I am reading a book by Tony Thorne at the moment called: “Shoot the Puppy”, with the subtitle: “A Survival Guide to the Curious Jargon of Modern Life”. It was first published by Penguin in 2006 and is still available. The title and subtitle say it all, and it is an amusing book that attempts to navigate the unwary reader through the “ever-growing heap of bizarre (sometimes downright silly) contemporary jargon from around the English-speaking world and explains where it comes from, who uses it and what it really means.”
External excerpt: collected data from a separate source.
Si_Se point defect in suspended monolayer 1T-PtSe2 by r2SCAN+rVV10 (remark: not checked against measurements) -> formation energy when neutral (from diamond-structure Si and solid Se) 1.02 eV
gaseous BMe2(NH3), name: amminedimethylboron by ωB97M-V//ωB97X-D3(BJ) -> energy change of the cation on relaxation from the neutral geometry -0.93 eV
elementary step HCOO* + * → CO2* + H* on Ru(10-15) by rev-vdW-DF2 -> breaking C-H bond distance at the TS 1.54 Å, ν_imag of the transition state (magnitude, slab frozen) 673 cm⁻¹, net adsorbate charge at the transition state from Bader analysis -0.86 e, ZPVE correction to the forward barrier height -0.18 eV
amorphous Ta2O5 with 4.7 OH per nm², reaction O-H* + HfCl4 → O-HfCl3* + HCl at a full inhibitor layer of acetylacetone (enol) (bound by Hacac + OH* → C5H7O2* + H2O; 3.1 per nm²), less one molecule per cell,, 1.27 nm² cell, gas at 10 Pa by transition-state theory on r2SCAN+rVV10 (remark: not checked against measurements; from a constrained structure, not a true saddle; one patch of a glass that a learned potential made; the slab has a lower form; with estimated vibrations) -> log₁₀ of the net reaction rate per surface site (s⁻¹) at 150 °C, side reactions ignored 2.6, log₁₀ of the net reaction rate per surface site (s⁻¹) at 250 °C, side reactions ignored 4.0, log₁₀ of the net reaction rate per surface site (s⁻¹) at 350 °C, side reactions ignored 4.1
gas-phase reaction MoO2Cl2 → MoOCl2 + O by CCSD(T)//PBE0-D3(BJ) (remark: not checked against measurements) -> enthalpy change for the reaction at 298 K 589.6 kJ mol⁻¹
H-terminated 4H-SiC(0001) (one H per surface Si), surface Si atom (bonded to 3 C, and to F of the adsorbate; 0.1 Å below the adsorbate-free surface's top heavy atom) beside reacted XeF2 (split into Xe (with no bond to the surface), HF (with H from the slab, with no bond to the surface) and F (on Si)), 1.02 nm⁻² coverage by r2SCAN ΔSCF on r2SCAN+rVV10 geometries (remark: its lab check passed, but had no case like this; other products may be lower) -> Si 2p3/2 BE (vs. E_vac of the adsorbate-free surface, one-point calibration to experiment) 106.45 eV, Si 2p3/2 BE shift from the substrate signal 0.82 eV, Si 2p3/2 XPS shift due to initial-state effects, measured from the substrate's own peak 0.42 eV, final-state (screening) contribution to the Si 2p3/2 binding energy shift from the substrate line 0.40 eV
freestanding HfO2 membrane with (100) faces and 6 cation layers, derived from the monoclinic P21/c polymorph, O → NH substitution, 1 per 27 Å² on each side by r2SCAN+rVV10 (remark: not checked against measurements; sensitive to the arrangement of H; the k-mesh can miss a band edge) -> electron affinity E_vac − EC (bulk EC, avg. of both faces) 1.80 eV
the aqueous cleavage of the Si-C bond of Si(OH)3-CH3 (a cluster model of a low-k organosilicate) by OH⁻, 3 further explicit waters, etchant at 1 mol/L, associative path by DLPNO-CCSD(T)/CBS//B3LYP-D4 plus ωB97M-V/SMD solvation (remark: this method missed its lab check) -> ΔG‡(25 °C, largest rise from reactants or any earlier minimum) 124.9 kJ mol⁻¹, per-bond log10 TST rate (rate in s⁻¹) for 1 M etchant at T = 25 °C -9.1
O3 on β-Si3N4(0001) with 6.0 F and 6.0 NH per nm², coverage 0.67 × 10¹⁴ cm⁻², molecular state by r2SCAN+rVV10 (remark: not checked against measurements; the gap nearly closes, so it's sensitive to the cell and method) -> E_ads (negative for stable adsorption) -0.35 eV
amorphous indium gallium zinc oxide with an atomic ratio of In:Ga:Zn = 5:1:3, O atom (bonded to 4 In at 2.13 to 2.30 Å), melt-quench model no. 2, without defects by HSE06 on r2SCAN geometries (remark: such values missed their lab check; a learned potential made the glass) -> NQCC C_Q for ¹⁷O -2.94 MHz
amorphous indium gallium zinc oxide with an atomic ratio of In:Ga:Zn = 2:1:3, O atom (bonded to 1 In, 1 Ga and 2 Zn; 3.06 Å from the defect) at interstitial H (charge -1; as H on metal; nearest metals Zn at 1.6 Å, Zn at 1.9 Å, Zn at 2.8 Å, Zn at 3.0 Å and In at 3.1 Å) by LAK on r2SCAN geometries (remark: such values missed their lab check; a learned potential made the glass; the structure isn't a minimum in HSE06; usually not the lowest form at this charge) -> NQCC C_Q for ¹⁷O -2.46 MHz
4H-SiC (P63mc) with a substitutional Te concentration of 1.0×10²¹/cm³ (2.08% of C lattice sites), periodic array of neutral dopants, site beside 4 Si (hexagonal), at the undoped r2SCAN lattice, site symmetry m, no spin-orbit coupling by LAK on r2SCAN geometries (remark: not checked against measurements; another form is close in energy, and other methods may prefer it) -> doping-induced shift of the lowest VBM-derived level -0.384 eV, share of the valence-band-edge spectral weight in the lowest split level 14 %, doping-induced shift of the second-lowest sublevel of the split valence band edge 0.061 eV, spectral weight of the second-lowest sublevel of the split valence band edge 45 %, shift on doping of the third-lowest level into which the valence band edge splits 0.230 eV, spectral weight of the third-lowest level into which the valence band edge splits 31 %
Rh2Si [No. 62], rhodium interstitial (Rh_i), lowest-energy non-dumbbell interstitial found, in an open site by r2SCAN + dilute-defect thermodynamics (remark: not checked against measurements) -> apparent defect formation energy at 300 °C, stoichiometric composition 4.14 eV, effective formation energy at 300 °C with 0.2 at.% excess Rh 3.66 eV, effective formation energy at 300 °C with 0.2 at.% excess Si 5.05 eV
CHCCHCCH* → CHCCH* + CHC* on Si-terminated PtSi(011) (b < a < c) by optB88-vdW//rev-vdW-DF2 (remark: the same calculation in rev-vdW-DF2 missed its lab check; a much lower path may exist) -> ETS − EIS, with the adsorbed reactant as initial state 2.24 eV
diamond-cubic Ge [Fd-3m], C on Ge's site next to interstitial H, at the measured lattice, charge -1, C3v symmetry, local vibrational mode: the highest of 4, mainly a stretch of C-H by r²SCAN -> anharmonic fundamental wavenumber without mode coupling 2761 cm⁻¹, anharmonic first-overtone frequency 5367 cm⁻¹, anharmonically corrected fundamental band position after H-to-D exchange 2054 cm⁻¹, anharmonic isotopic frequency ratio ν_H/νD 1.344, (ν_anh − ν_harm)/ν_harm -5.2 %
a free-standing (111) film of 5 cation layers cut from polar orthorhombic (Pca21) Hf0.5Zr0.5O2, polar axis c, Hf and Zr in alternate planes, 1×2 cell, with 1 × (F⁻ added on the positive face and O replaced by F on the negative face) per 91 Å² cell by r2SCAN+rVV10 (remark: not checked against measurements) -> ⟨q_Bader⟩ of cations in cation layer 1 (numbered from the surface that P points to) 2.65 e, ⟨q_Bader⟩ of cations in cation layer 2 (numbered from the surface that P points to) 2.67 e, ⟨q_Bader⟩ of cations in cation layer 3 (numbered from the surface that P points to) 2.68 e, ⟨q_Bader⟩ of cations in cation layer 4 (numbered from the surface that P points to) 2.68 e, ⟨q_Bader⟩ of cations in cation layer 5 (numbered from the surface that P points to) 2.65 e
O vacancy near the interface of SiO2 on the (0001) and (000-1) faces of 4H-SiC, 3.4 Å deep in amorphous SiO2 measured from interface 1, SiO2 on the (0001) Si face of 4H-SiC, site bonded to 2 Si atoms by HSE06 (remark: one site in one model; a metastable level; this method missed its lab check; includes rebonding) -> total mass-weighted displacement, +1/0 10.9 amu^½ Å
clean Mo(110) surface, In atom (bonded to 3 C, and to 3 Mo of the surface) of intact adsorbed InMe3, 0.89 nm⁻² coverage by RPBE ΔSCF on r2SCAN+rVV10 geometries (remark: not checked against measurements; partly dissociated, with a bond stretched by over 18%; at best metastable, as a reacted form is lower) -> core-level In 3d5/2 binding-energy shift (relative to In bonded to 3 C in gaseous InMe3, after adding the adsorbate-free surface's work function) -2.42 eV
the reaction CH3NHCH2CH2N(CH3)CH3* → CH3N(CH3)CH2CH2NCH3* + H* on Ni/Si-terminated NiSi(111) by optB88-vdW//rev-vdW-DF2 (remark: the same calculation in rev-vdW-DF2 missed its lab check) -> ETS − EIS, with the adsorbed reactant as initial state 0.66 eV, ETS relative to the gas-phase reactant -1.24 eV
the aqueous cleavage of the Si-Si bond of SiH(OSiH3)2-SiH3 (a cluster model of silicon's native oxide) by HF2⁻, 3 further explicit waters, etchant at 1 mol/L, associative path by PBE0-D3(BJ)/SMD//B3LYP-D4 (remark: this method missed its lab check; no saddle was found, so a constrained structure stands in for it) -> Gibbs free energy difference ΔG at 25 °C of transition state 1 (Si-F formation accompanied by H transfer) with respect to the sum of the isolated reactants 55.0 kJ mol⁻¹, ΔG‡ of TS2 (Si–Si scission, 25 °C) measured from the separated reactants 66.1 kJ mol⁻¹
Nb [No. 229], free-standing (100) slab, 1.16 nm thick,, 7-atomic-layer film with current flowing along [011] at 300 K by PBEsol on rescaled r2SCAN geometries (remark: not checked against measurements) -> conductance per unit width in the ballistic limit (Fermi energy shifted by -0.2 eV) 17.8 G₀/nm, conductance per unit width in the ballistic limit (Fermi energy shifted by -0.1 eV) 18.7 G₀/nm, conductance per unit width in the ballistic limit (Fermi energy shifted by +0.1 eV) 14.8 G₀/nm, conductance per unit width in the ballistic limit (Fermi energy shifted by +0.2 eV) 14.9 G₀/nm
gas-phase dissociation AlMe2(NHMe) → AlMe(NHMe) + CH3 by CCSD(T)//ωB97X-D3(BJ) (remark: not checked against measurements) -> bond strength (BDE, 0 K) 3.57 eV
wurtzite BeO, phosphorus-on-beryllium substitution (PBe) by r2SCAN with HSE06 band edges (remark: an unsure finite-size correction; such peaks were too low in GaN) -> PL band maximum ħω_max for radiative capture of a VBM hole in charge state +2 1.79 eV
silicon-rich hydrogenated amorphous silicon nitride (SiN:H) with 13% H (modelled as Si52N56H16), reaction Si-Si + HF → Si-F + H-Si of one molecule with one Si-Si bond, at one 2.6 Å bond picked for a low transition state, with the attacked Si bonded to 2 N and 2 Si, and the leaving Si to 1 N and 3 Si at angles of 109°, 112° and 126° to the bond by rev-vdW-DF2 on r2SCAN+rVV10 geometries (remark: barely checked against measurements; the glass is a bond-switching model; probably about 0.2 eV too low, to judge by coupled cluster on molecules) -> transition-state energy relative to the gas-phase molecule and pristine glass 0.34 eV, reaction barrier measured from the molecule's most stable state beside the bond 1.01 eV
Ti2N [P42/mnm], O migration by the interstitial mechanism by RPBE on rescaled r2SCAN geometries (remark: not checked against measurements) -> migration energy Em along [001] excluding zero-point energy 0.43 eV, activation energy for migration parallel to [001] including r2SCAN zero-point energy 0.42 eV
Sb substituting for Si at the metastable form of the coincidence interface of Si-terminated NiSi2(111) with O-terminated α-quartz SiO2(0001), one solute per 0.88 nm² of interface, lattice-matched at 7:4 surface cells with a 19.1° twist, mismatch strain of 2.4% and 2.4% taken up by SiO2 by RPBE (remark: the same calculation in r2SCAN missed its lab check; an idealized interface, with no sites tried inside the SiO2; the partner has distorted; the clean interface may be only metastable; the fracture surfaces are metastable; the conductor would break within itself first; the bare oxygen-rich face may have a lower form) -> Δ(2γ_int) per solute atom in the Rice-Wang model, solute on the NiSi2 fracture surface (negative = embrittling) -0.71 eV
anation of [Au(H2O)4]³⁺ by C3H3N2⁻ in aqueous medium to yield [Au(C3H4N2)(OH)(H2O)2]²⁺ and H2O, ligand, in any protonation state: pyrazole by ωB97M-V/SMD//B3LYP-D4 with no outer waters (remark: this method missed its lab check; the method's mean absolute error on like measurements is 8.1 log units) -> log10 K_assoc at T = 25 °C 52.0, standard reaction Gibbs energy at 25 °C -296.9 kJ mol⁻¹
SrPtGe3 [No. 107] by r²SCAN -> length of lattice vector a 4.508 Å, cell parameter along the c axis 10.133 Å; vs experimental value: a = 4.486, c = 10.136 Å (X-ray powder diffraction)
bare α-quartz SiO2(0001), closed by siloxane bridges, recoil ejection of Si from the surface, kick along the outward normal to the Si atom, which has 4 Si-O bonds to the surface and lies 0.63 Å below the highest atom, 1.44 nm² cell at 0 K, one trajectory after a recoil of 26.31 eV by r2SCAN molecular dynamics -> local magnetic moment in the atomic spheres of the Si at 4.09 fs 0.00 μB, local magnetic moment in the atomic spheres of the Si at 8.5 fs 0.19 μB, local magnetic moment in the atomic spheres of the Si at 12.36 fs 0.29 μB, local magnetic moment in the atomic spheres of the Si at 17.46 fs 0.02 μB, local magnetic moment in the atomic spheres of the Si at 23.36 fs 0.02 μB, local magnetic moment in the atomic spheres of the Si at 29.18 fs 0.07 μB
alpha-Ti [P63/mmc], Ag on Ti's site by PBEsol (remark: this method missed its lab check) -> formation energy change ΔE_form for a -1.5% hydrostatic change in cell volume -6 meV, formation energy change ΔE_form for a +1.5% hydrostatic change in cell volume 7 meV, ΔEf at -2% biaxial strain in the (001) plane -45 meV, ΔEf at +2% biaxial strain in the (001) plane 46 meV, change in defect formation energy at -1% strain under uniaxial stress along [100] -7 meV, change in defect formation energy at +1% strain under uniaxial stress along [100] 8 meV
gas-phase reaction SiMeCl3 + NH3 → SiMeCl2(NH2) + HCl by r2SCAN-D4//PBE0-D3(BJ) -> ΔH(298 K) of reaction 28.2 kJ mol⁻¹
amorphous indium gallium zinc oxide with an atomic ratio of In:Ga:Zn = 2:2:1, O atom (bonded to 2 In and 1 Ga at 1.79 to 2.27 Å), melt-quench model no. 4, without defects by r²SCAN (remark: such values missed their lab check; a learned potential made the glass; the sign means little, as η is near 1) -> NQCC C_Q for ¹⁷O -4.42 MHz, asymmetry ηQ of the quadrupole coupling tensor 1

In its most positive sense, “jargon”, is a type of professional, efficient shorthand. The word “jargon” can be traced to 14th century Old French, but the actual origin is unknown. “Jargon” is perhaps derived from the 14th century term for “twittering or warbling of birds,” which in turn has the root ‘garg’ from which also stem such words as “gargle,” and “gurgle.” The original meaning was “to make a twittering noise or sound, but by modern standards, it has three uses. One current or modern definition of jargon is “an outlandish, technical language of a particular profession, group, or trade.” Another meaning is “unintelligible writing or talk.” Yet another definition is “specific dialects resulting from a mixture of several languages.” Since the recurring problem with jargon is that only a few people may understand the actual terminology used by different groups, this may explain its origin from “twittering” which, of course, would be misunderstood by most people. However, a “jargonaut”, one who studies jargon, may claim that jargon was invented simply as a professional shorthand, developed out of convenience rather than intentional trickiness.

“Slang”, a word often confused with “jargon” is defined as “an informal vocabulary composed of invented words, arbitrarily changed words, or extravagant figures of speech.” Slang is a compilation of words that have been labelled as “unruly, unrefined, and illogical.” The word “Slang” derived, according to most etymologists, obscurely. The general consensus it that it is related to the standard word “sling” as used in archaic expressions such as “to sling one’s jaw,” meaning to “speak rowdily or insultingly.” Others believe it to be a derivation from the French word for language, “langue.” Quite often, the slang of specific groups (eg. of the underworld) may have been invented or elaborated upon so as to obscure meaning, except to the initiated.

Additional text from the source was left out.